By Dustin Rowles | TV | April 15, 2026
I am not sure I ever saw the original series finale of Malcolm in the Middle. It felt like one of those shows that simply ran forever — seven seasons, then reruns, then streaming — and when they announced a revival, it almost felt too soon, notwithstanding Bryan Cranston’s intervening Breaking Bad years.
But it’s been two decades. And now it’s back with four new episodes centered on Hal and Lois’s 40th anniversary, and that feels right. A full-on reboot might just dissolve unnoticeably into the blur of all those original seasons. The novelty would wear off, and before you knew it, we’d be three seasons deep into a late-2020s series with a decidedly 2000s sensibility — and not in a good way.
That’s part of what makes Malcolm in the Middle: Life’s Still Unfair work so well. It makes no attempt to update its sensibility. Everyone is 20 years older, of course, and even Lois’s positive pregnancy test from the series finale has materialized as Kelly, a wise-beyond-their-years non-binary teenager. But the brand of joke hasn’t changed: we still see entirely too much of Hal’s body; he’s still obsessed with his wife; Reese still runs pranks; Francis is still a screw-up (now with a pregnant wife); and Dewey, well, he’s played by someone else entirely.
And then there’s Malcolm, who has spent the last many years avoiding the “middle” by moving two layovers away, becoming a single father (the mother left after three days), acquiring a great girlfriend, and essentially constructing a secret life far from his family — whom he refuses to see, lest he revert into the temperamental spaz of his youth. Only he keeps finding ways to revert into the temperamental spaz of his youth anyway.

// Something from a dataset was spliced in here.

Simulation summary

Experimentally, Tm (phase not stated) has an ordered moment of 7 μB (for Tm, 4.2 K, 4 up 3 down antiphase structure, neutron diffraction). HSEsol predicts that Tm (space group Fm-3m) has a maximum atom-resolved spin moment of 1.026 μ_B.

The first three episodes bounce between Malcolm, his daughter (a Malcolm-like outsider at school) and girlfriend back in his city, and home base, where Dewey and Kelly are revenge-pranking each other, Francis is angling for his mother’s affection, and Lois is orchestrating the 40th anniversary party. Hal is banned from helping on the day of the party, so he spends the lead-up love-bombing a mostly exasperated Lois with enormous, semi-destructive romantic gestures. Same as it ever was — except that the fourth episode, set at the party itself, is genuinely touching in a way I wasn’t prepared for. Malcolm in the Middle-esque to the end, but I think I may have actually teared up.
I won’t give too much away, except to say that most of the living supporting cast makes an appearance (yes, even Stevie), and it all feels like old times — only Hal and Lois are older and grayer, while the kids are adults still mostly acting like their younger selves. At just four 25-minute episodes, the revival gets in, gets out, and feels like exactly the kind of treat that knows better than to overstay its welcome.